The Feminine Principle in the Kabbalah: Shades of Darkness and Light

 

LECTURE

Dr. Nash has taken much delight in this image of the Shekinah, the feminine presence of God in Judaism, known as the Divine Presence (literally "indwelling"), that accompanied the joyous recognition of the power of the feminine principle. Such joy however was popularly accompanied by a naïve glorification of "her," which twisted the dark side of the feminine into light, overlooking and casting out the realities of evil and the difficult path that leads to transformation through the hard work of integrating the shadow. In accord with Jung, the ancient Kabbalists painted a far more varied and intricate portrait of the feminine aspect of God, both light and dark - a spectrum of potencies ranging from creation to destruction, from loving sexual union to demonic possession.

WORKSHOP

Although focusing on the feminine aspects, Dr. Nash will keep faith with the Kabbalists by showing their masculine counterparts, for the feminine and masculine aspects should not be split apart; splitting being the original sin in Kabbalah. The healing power of bringing about a loving union between the sexes and facing the evil that exists in Creation and in our own shadows (carefully so as not to be caught up in them), redeems the darkness in Creation, which emerges as an ongoing dialogue with God in which humanity plays its important part. Through a focus on the forces of unsentimental spiritual/sexual love and its inherent dangers, the seminar will draw parallels to Jung's concepts of individuation, ego-Self dialogue, animus and anima, spirit/matter unity and ultimately the coniunctio. The Friday night lecture will illustrate the Sephirot Tree, sometimes called the Tree of Life, and the myths surrounding it, while the Saturday seminar will be a continuation of these stories interspersed with our own daily-nightly lives, including accounts of dreams and whatever manifestations of the unconscious the participants deem appropriate.

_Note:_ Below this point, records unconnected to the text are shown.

Surrogate-model predictions

* V(110) on NiSi(111) (MnP structure): estimated r2SCAN+rVV10 (remark: this method has passed no lab check, and failed one on pairs that react) interfacial cleavage energy 4.56 J/m2
* NaF(100) [Fm-3m] grown on NdPO4(010) [P21/c]: estimated r2SCAN+rVV10 work of separation (WoS) 0.46 J/m2
* Fm-3m Rh(100) on Cmcm YGe3(001): estimated r2SCAN+rVV10 work of separation (WoS) 4.06 J/m2
* GaN(0001)A [P63mc] grown on RbLaO2(0001) [R-3m]: estimated r2SCAN+rVV10 work of separation (WoS) 0.56 J/m2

Estimated by a model fitted to DFT

HfO2 (Pca21), substitutional Li on the Hf sublattice paired with an extra, interstitial Na atom
functional: surrogate HSE06
binding energy (attraction positive) for Li_Hf(0) + Na_i(+1) → Li_Hf–Na_i(+1): 0.9 eV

Surrogate-model predictions

According to ML-predicted r²SCAN+rVV10, BaNb4O6(001)/NiSb(10-11) has an interface separation energy of 1.5 J m⁻². According to ML-predicted r²SCAN+rVV10, Pm-3m SmRh(100) on P6/mmm TaB2(10-12) has an interface separation energy of 4.35 J m⁻². At the ML-predicted r²SCAN+rVV10 level, Im-3m Li(110) on Fm-3m NaF(100) (remark: this method failed a lab check: work of separation) shows an interface separation energy of 0.51 J m⁻². According to ML-predicted r²SCAN+rVV10, Pnma PbCl2(100) on Fm-3m AgBr(100) has an interface separation energy of 0.32 J m⁻². According to ML-predicted r²SCAN+rVV10, CaTiO3(010)/tetragonal BaTiO3(110) has an interface separation energy of 0.86 J m⁻². According to ML-predicted r²SCAN+rVV10, Nb3Au(100)/TaAs(103) has an interface separation energy of 2.95 J m⁻². According to ML-predicted r²SCAN+rVV10, P4/mmm CoPt(001) on F-43m CdS(100) (remark: this method failed a lab check: work of separation) has an interface separation energy of 2.43 J m⁻². At the ML-predicted r²SCAN+rVV10 level, NbAs(001)/Gd2Ti2O7(100) (remark: this method failed a lab check: work of separation) shows an interface separation energy of 1.2 J m⁻². According to ML-predicted r²SCAN+rVV10, I4/mcm Zr2Ni(101) on P-6m2 MoC(10-10) has an interface separation energy of 4.77 J m⁻². According to ML-predicted r²SCAN+rVV10, cubic ZnS(110)/Rb2S3(100) has an interface separation energy of 0.59 J m⁻². According to ML-predicted r²SCAN+rVV10, TaB(010)/rhombohedral BaTiO3(11-20) (remark: this method failed a lab check: work of separation) has an interface separation energy of 2.68 J m⁻². According to ML-predicted r²SCAN+rVV10, Cd(10-10)/SrZn2P2(10-11) (remark: this method failed a lab check: work of separation) has an interface separation energy of 0.69 J m⁻². At the ML-predicted r²SCAN+rVV10 level, Ni2Si(101)/Pt2Si(112) shows an interface separation energy of 3.25 J m⁻². At the ML-predicted r²SCAN+rVV10 level, P3121 Te(10-10) on I-42m Cu2CdSiTe4(103) shows an interface separation energy of 0.33 J m⁻². At the ML-predicted r²SCAN+rVV10 level, CuAl2(110)/α-W(110) shows an interface separation energy of 4.15 J m⁻². At the ML-predicted r²SCAN+rVV10 level, YPd3(111)/ScAl3(100) shows an interface separation energy of 3.29 J m⁻². At the ML-predicted r²SCAN+rVV10 level, Ni3Si(111)/rhombohedral MoS2(0001) (remark: this method failed a lab check: work of separation) shows an interface separation energy of 1.09 J m⁻². At the ML-predicted r²SCAN+rVV10 level, HfGe2(001)/TaN(10-11) [P-6m2] shows an interface separation energy of 3.45 J m⁻². At the ML-predicted r²SCAN+rVV10 level, AcH2(111)/PbSe(100) (remark: this method failed a lab check: work of separation) shows an interface separation energy of 1.15 J m⁻². At the ML-predicted r²SCAN+rVV10 level, ZrTe(10-10)/RuSe2(100) (remark: this method failed a lab check: work of separation) shows an interface separation energy of 0.46 J m⁻². At the ML-predicted r²SCAN+rVV10 level, LaPd3(100)/SrNbO3(101) shows an interface separation energy of 2.78 J m⁻². According to ML-predicted r²SCAN+rVV10, HfRu(100)/NiSi2(110) has an interface separation energy of 4.28 J m⁻². According to ML-predicted r²SCAN+rVV10, CuS(0001)/PbTe(110) (remark: this method failed a lab check: work of separation) has an interface separation energy of 0.8 J m⁻². According to ML-predicted r²SCAN+rVV10, Ti(10-10)/AlF3(10-14) (remark: this method failed a lab check: work of separation) has an interface separation energy of 1.56 J m⁻².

NOMI KLUGER NASH, Ph.D., has been a Jungian psychologist since 1979, after careers in other fields of theatre and politics, finally fulfilling her promise to herself made at the age of 16 to be an analytical psychologist "when I grow up" ... which growing up process is still in the making. She divides her times between her two homes in Michigan and Jerusalem where she writes and teaches and has a small private practice.